Open letter by Pierre Dumouchel, Director General of ÉTS

The REM to be a catalyst for the development of ÉTS

May 7, 2018
In 2017, Montreal was named the world's Best University City, outranking Paris and London. The efforts deployed by Montreal universities to attract both local and foreign students benefit the city as a whole as well as its businesses, and drive R&D and the local economy.

And all this vitality in turn attracts... more students! This must continue for the benefit of the city.

Getting to Montreal can be a difficult task; and once in town, getting around by car or by bus is just as annoying.  On April 17th, Radio-Canada reported that “Time lost in traffic-jams gridlock north of Montreal has doubled over the past four years”. Within Griffintown and in the vicinity of ÉTS campus, the situation is no different.

ÉTS now has nearly 11,000 students, and that number is constantly rising. 48% of its student population lives outside Montreal and more specifically, 21% in the Laval, Laurentians and Lanaudière regions, and 20% in the Montérégie area. A new, efficient, fully automated and electrically powered transport system will be an excellent solution to connect Griffintown to the South and North Shore and to the rest of the public transit network. The Réseau express métropolitain (REM), will be an essential catalyst for the neighbourhood and ÉTS to maintain their growth and development.

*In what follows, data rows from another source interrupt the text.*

At the ML-r²SCAN+rVV10 with HSE06 band edges level, a NbSi2(0001) contact on AlGa3N4(010) [wurtzite (11-20)] (remark: this method failed a lab check) shows an electron barrier of 1.24 eV.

| Formula | Functional | Remark | Young's modulus [GPa] |
|---|---|---|---|
| melt-quenched amorphous Si0.51Mg0.49O0.989N0.347 | ML-r2SCAN+rVV10 | a learned potential made the glass | 128 |
| amorphous Ge78Al12Si10 oxide | ML-r2SCAN+rVV10 | a learned potential made the glass | 49.4 |
| melt-quenched amorphous 43.5B2O3–38.7BaO–17.7Na2O (mol%) | ML-r2SCAN+rVV10 | a learned potential made the glass | 41.2 |
| melt-quenched amorphous C62Te17Se21 | ML-r2SCAN+rVV10 | a learned potential made the glass | 52.7 |
| melt-quenched amorphous 76.7Al2O3–17.5Sc2O3–5.8CaO (mol%) | ML-r2SCAN+rVV10 | a learned potential made the glass | 145 |
| melt-quenched amorphous 85.7ZrO2–5.8Ta2O5–8.5SrO (mol%) | ML-r2SCAN+rVV10 | a learned potential made the glass | 125 |
| melt-quenched amorphous La0.93B0.07O1.018N0.321 | ML-r2SCAN+rVV10 | a learned potential made the glass | 70 |
| amorphous Hf80Si12Ta8 oxide | ML-r2SCAN+rVV10 | a learned potential made the glass | 134 |
| melt-quenched amorphous 52.2ZnO–39.1SnO2–8.7La2O3 (mol%) | ML-r2SCAN+rVV10 | a learned potential made the glass | 104 |
| melt-quenched amorphous Si0.85Al0.15O0.275N1.1 | ML-r2SCAN+rVV10 | a learned potential made the glass | 225 |
| amorphous Co84B16 oxide | ML-r2SCAN+rVV10 | a learned potential made the glass | 98 |
| melt-quenched amorphous Ge31Sn20S49 | ML-r2SCAN+rVV10 | a learned potential made the glass | 32.1 |
| amorphous In46Ga33Ge21 oxide | ML-r2SCAN+rVV10 | a learned potential made the glass | 102 |
| melt-quenched amorphous 66.7SiO2–16.1B2O3–14.3MgO–3Al2O3 (mol%) | ML-r2SCAN+rVV10 | a learned potential made the glass | 58 |
| melt-quenched amorphous 60.3GeO2–33.9TiO2–5.8Nb2O5 (mol%) | ML-r2SCAN+rVV10 | a learned potential made the glass | 61 |
| amorphous Al57Co34Si9 oxide | ML-r2SCAN+rVV10 | a learned potential made the glass | 132 |
| amorphous Zr64Al36 at 2.225 g/cm³ | ML-r2SCAN+rVV10 | a learned potential made the glass | 101 |
| melt-quenched amorphous N61Al39 (ρ = 3.029 g/cm³) | ML-r2SCAN+rVV10 | a learned potential made the glass | 365 |
| melt-quenched amorphous Ge32Te42Se26 | ML-r2SCAN+rVV10 | a learned potential made the glass | 19.7 |
| melt-quenched amorphous 56.1ZnO–27.3Li2O–16.5P2O5 (mol%) | ML-r2SCAN+rVV10 | a learned potential made the glass | 72 |
| melt-quenched amorphous 52.3TeO2–34.1TiO2–9.1Y2O3–4.5Bi2O3 (mol%) | ML-r2SCAN+rVV10 | a learned potential made the glass | 63 |
| melt-quenched amorphous 73.4BaO–13Al2O3–13.6ZrO2 (mol%) | ML-r2SCAN+rVV10 | a learned potential made the glass | 52.2 |
| a-Ga35Si13Ti52 | ML-r2SCAN+rVV10 | a learned potential made the glass | 131 |
| melt-quenched amorphous 23.5Nb2O5–43.2ZrO2–33.3WO3 (mol%) | ML-r2SCAN+rVV10 | a learned potential made the glass | 65 |
| melt-quenched amorphous 51HfO2–32TiO2–17ZrO2 (mol%) | ML-r2SCAN+rVV10 | a learned potential made the glass | 139 |
| melt-quenched amorphous 35.2Al2O3–39.4TiO2–19.7GeO2–5.6Nb2O5 (mol%) | ML-r2SCAN+rVV10 | a learned potential made the glass | 126 |
| amorphous N43Si30Hf27 oxynitride with 39% N | ML-r2SCAN+rVV10 | a learned potential made the glass | 136 |
| melt-quenched amorphous 66.3HfO2–14.3Nb2O5–11.4SiO2–8SrO (mol%) | ML-r2SCAN+rVV10 | a learned potential made the glass | 109 |
| amorphous Hf86Co14 oxide | ML-r2SCAN+rVV10 | a learned potential made the glass | 146 |
| melt-quenched amorphous 36.9B2O3–21.3Al2O3–36.1SiO2–5.7La2O3 (mol%) | ML-r2SCAN+rVV10 | a learned potential made the glass | 58 |
| melt-quenched amorphous 31.5La2O3–42HfO2–18.2SiO2–8.4B2O3 (mol%) | ML-r2SCAN+rVV10 | a learned potential made the glass | 90 |
| a-Fe57Sc19B24 | ML-r2SCAN | a learned potential made the glass; the modulus is about 15% above a fully relaxed glass's | 134 |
Estimates, from a fitted model

# ML-estimated enthalpy of formation [eV per atom]; ML-estimated modulus of compression [GPa]; ML-estimated room-temperature thermal conductivity [W/(m K)]
Li₂SiF₆ -3.4, 42.0, 3.92
GdB2 -0.66, 148, 30.3
Ca₂O₄Pt -2.3, 138, 4.23
Ti2Ag3 -0.02, 114, 29.9
Cs₃YBr₆ -2.2, 12.7, 0.52
FeTl₂SnSe₄ -0.42, 25.5, 0.57
La₃Fe₅O₁₂ -2.6, 140, 4.32
K2CuBr4 -1.4, 15.1, 1.01
KNaH2F4 -2.4, 24.6, 1.82
LaF2 -3.9, 80, 13.8
RhClO -0.9, 41.0, 14.3
LiHI₂F₁₂ -1.7, 15.0, 0.72
Li3Se2 [P-421m] -1.3, 34.3, 2.46
Ce2Rh2O7 -2.5, 200, 7.0
Dy₂Rh₂Pb -0.76, 100, 19.6
Y3Sn6N11 [P4bm] -0.59, 164, 8.3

Estimates, from a fitted model

# ML-estimated formation enthalpy [eV/at.]; ML-estimated bulk modulus [GPa]; ML-estimated volume per atom [Å³ per atom]
LuGa2 = -0.63, 82, 19.67
NaSr2O2 = -2.33, 57, 19.61
Y2CO5 = -3.18, 126, 12.08
Te7Cl16 = -0.55, 13.8, 30.0
IrCaP = -1.01, 124, 19.19
TlInO3 = -1.36, 167, 13.42
AuNi2 = 0.02, 179, 12.93
Cs2Li7 = 0.01, 6.2, 36.9
La0.98Nd0.02Te1.85 = -1.59, 59, 31.5
Nb0.87B1.7Ga0.3 = -0.65, 238, 10.14
K2Mo2S7 (P21/c) = -0.84, 16.9, 25.8
Ca3SiI2 = -1.29, 27.6, 32.9
YP2 = -1.18, 82, 20.0
H2NaYbF6 = -3.04, 36.6, 12.04
Sc2Mo3O12 = -2.56, 26.8, 17.22
IrS5Au2 = -0.23, 68, 19.22
MnAg10SeO9 = -0.56, 84, 14.53
Rb3WN3 (Cc) = -0.52, 33.3, 22.5
SrTaN2 = -1.50, 188, 13.26
Rh2VPb = -0.22, 171, 15.51
CaNi6 = -0.14, 136, 13.30
Y2Sb (P4/nmm) = -1.00, 69, 27.7
Rb3Al3H10C11O21 = -1.43, 23.0, 11.83
As7Pt3 = -0.55, 193, 18.08
NaSmO2 (R-3m) = -3.03, 86, 14.71
YAuBr3 = -1.53, 16.9, 30.0
Y7Rh3 = -0.62, 63, 25.6
PtGeO4 = -1.24, 248, 10.19
LuSi3AsO10 = -2.90, 112, 13.00
Tl2Ni = 0.07, 61, 20.3
Sm3TaO7 = -3.67, 143, 13.94
SrSb6 = -0.31, 33.1, 31.7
Neural-network predictions for real and hypothetical materials (not calculations):

When FeRh6 (C2/m) is calculated with ML-DFT (r2SCAN), the stiffness matrix element C13 is 166 GPa. When Ag₂SnTe₂Se (#36) is calculated with ML-r2SCAN+rVV10, the density ρ is 6.0 g/cc. We ran ML-r2SCAN+rVV10 on fcc Cu (111) on a cubic MnSe (100) substrate and found that its minimum atom–atom distance between film and substrate is 2.5 Å. We ran ML-r2SCAN+rVV10 on R-3m B6P(01-12) on Pcca BiGaO3(001), fit 2 and found that its interface dipole is 0.4 eV. When (ZrO₂)₀.₆₄(TeO₂)₀.₃₆ glass is calculated with ML-r2SCAN+rVV10 (remark: a learned potential made the glass), the cation coordination number (mean) is 5.5. When LiAlSi₂GeAs₆ (#129) is calculated with ML-DFT (r2SCAN), the m*_DOS (electrons) is 0.8 m_e. When CaMn₄In₈ (#139) is calculated with ML-DFT (r2SCAN), the reflectance at 633 nm is 63 %. We ran ML-r2SCAN+U on the (0001) surface of BaCaMn2O6 (P63/mmc) and found that its isotropic surface stress f (tensile positive) is -0.2 N/m. When AsSn₄TeSe₂ (#10) is calculated with ML-r2SCAN+rVV10, the reflectance at 550 nm is 70 %. We ran ML-r2SCAN+rVV10 shifted to the HSE06 gap on (C₆Na₆O₂)(C₁₀Na₂N₄) (#2) and found that its direct absorption edge (α = 10 μm⁻¹) is 3.6 eV. When NaYbGa6Se10 (P2/m) (at 300 K) is calculated with ML-r2SCAN+rVV10, the median v_g of heat-carrying phonons is 1.5 km s⁻¹. We ran ML-r2SCAN+rVV10 on P213 FeSi(100) on P4/nmm Bi2OS2(001), fit 2 and found that its minimum atom–atom distance between film and substrate is 2.2 Å. When Fr₂SnBr₅Cl (#107) is calculated with ML-r2SCAN+rVV10, the energy difference between the first and second conduction bands is 3.7 eV. When VAl (#65) is calculated with ML-DFT (r2SCAN), the E is 200 GPa. We ran ML-DFT (r2SCAN) on MgHf₅Ir₆ (#71) and found that its imaginary dielectric function ε_2 (interband only) at 0.75 eV is 30. We ran ML-DFT (r2SCAN) on Rb2LiYSb2 (Ibam) and found that its r²SCAN bandgap excluding SOC is 1.5 eV. We ran ML-DFT (r2SCAN) on SrCrSnO₆ (#3) and found that its splitting between the lowest CB and the next like-spin CB is 0.0 eV. When MnFeSn (#63) is calculated with ML-DFT (r2SCAN), the root-mean-square Fermi velocity is 3.7 ×10⁵ m/s. When TiCr₇Ge₃SbO₂₁ (#2) is calculated with ML-r2SCAN+U, the m*_DOS (electrons) is 6 m_e. We ran ML-DFT (r2SCAN) on Pr₂ScIr₄As₃ (#115) and found that its lowest Drude plasma frequency is 2.3 eV. When Tl₂SnAsO₄ (#4) is calculated with ML-r2SCAN shifted to the HSE06 gap, the direct absorption edge (α = 10 μm⁻¹) is 3.0 eV. When Pd4Au3Al2 (C2/m) is calculated with ML-DFT (r2SCAN), the largest intraband plasma frequency is 6.8 eV. When LaMgZn₁₁ (#119) is calculated with ML-DFT (r2SCAN), the largest intraband plasma frequency is 5.6 eV. We ran ML-DFT (r2SCAN) on La₂In₃Sn (#25) and found that its predicted electronic band gap E_g with SOC included is 0.0 eV. When La₂LuScSe₆ (#1) (for T = 300 K) is calculated with ML-r2SCAN+rVV10, the frequency below which phonons contribute 50% of κ_L is 32 cm^-1. When the orthorhombic CaB₂O₄ (001)/monoclinic ScAl₃N₄ (010) [wurtzite (11-20)] interface is calculated with ML-r2SCAN+rVV10 with HSE06 band edges, the band offset CBM(CaB₂O₄) − CBM(ScAl₃N₄) is 0.3 eV. When Os3Sb2S4 (P21/c) is calculated with ML-r2SCAN+rVV10, the longitudinal speed of sound is 5.4 km s⁻¹. When NiInAuS3 (Pnma) is calculated with ML-hybrid DFT (HSE06), the predicted electronic band gap E_g with SOC included is 1.4 eV. When CsSc(SeO₃)₂ (#62) is calculated with ML-r2SCAN + SOC, the spin-splitting coefficient α_VB is 0.000 eV Å. We ran ML-DFT (r2SCAN) on Y15Sc3Ag20Sb16Pd6 (P-4) and found that its imaginary dielectric function ε_2 (interband only) at 2 eV is 16. We ran ML-r2SCAN+U on Na₄Mg₂O₅ (#70) and found that its rate of change of the band gap with pressure is 52 meV/GPa. When Ba₃Pd₄Al₄ (#63) is calculated with ML-DFT (r2SCAN), the imaginary dielectric function ε_2 (interband only) at 2 eV is 13.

As is the case with several other institutions, ÉTS provides many evening and weekend courses, periods when transit service is significantly pared down in municipalities on the outskirts of Montreal. Continuous REM service seven days a week and until late in the evening will enable more students to get to ÉTS at any time and without having to resort to using a car.

Finally, another important consideration—particularly for an engineering school—is that thousands of direct and indirect jobs will be generated during the REM's three-year construction phase.

Young engineers and engineering students will have the opportunity to contribute to the construction of the REM, just as similarly, dozens of ÉTS co-op students and graduates are currently involved in the construction of the new Champlain Bridge.

It is not every day that future engineers are given such an opportunity to acquire skills through a hands-on experience in the field by contributing to a large-scale, innovative project that brings together a wide variety of engineers: mechanical, construction, electrical, software, automation, logistics, and so on.

These young engineers, whether trained at ÉTS or elsewhere, will acquire invaluable skills. Local firms and businesses that subsequently hire them will thus find new employees with significant practical experience.

For all these reasons, we believe the REM will not only improve access to the ÉTS campus but also serve as a major catalyst for its development as well as that of Montreal and Québec.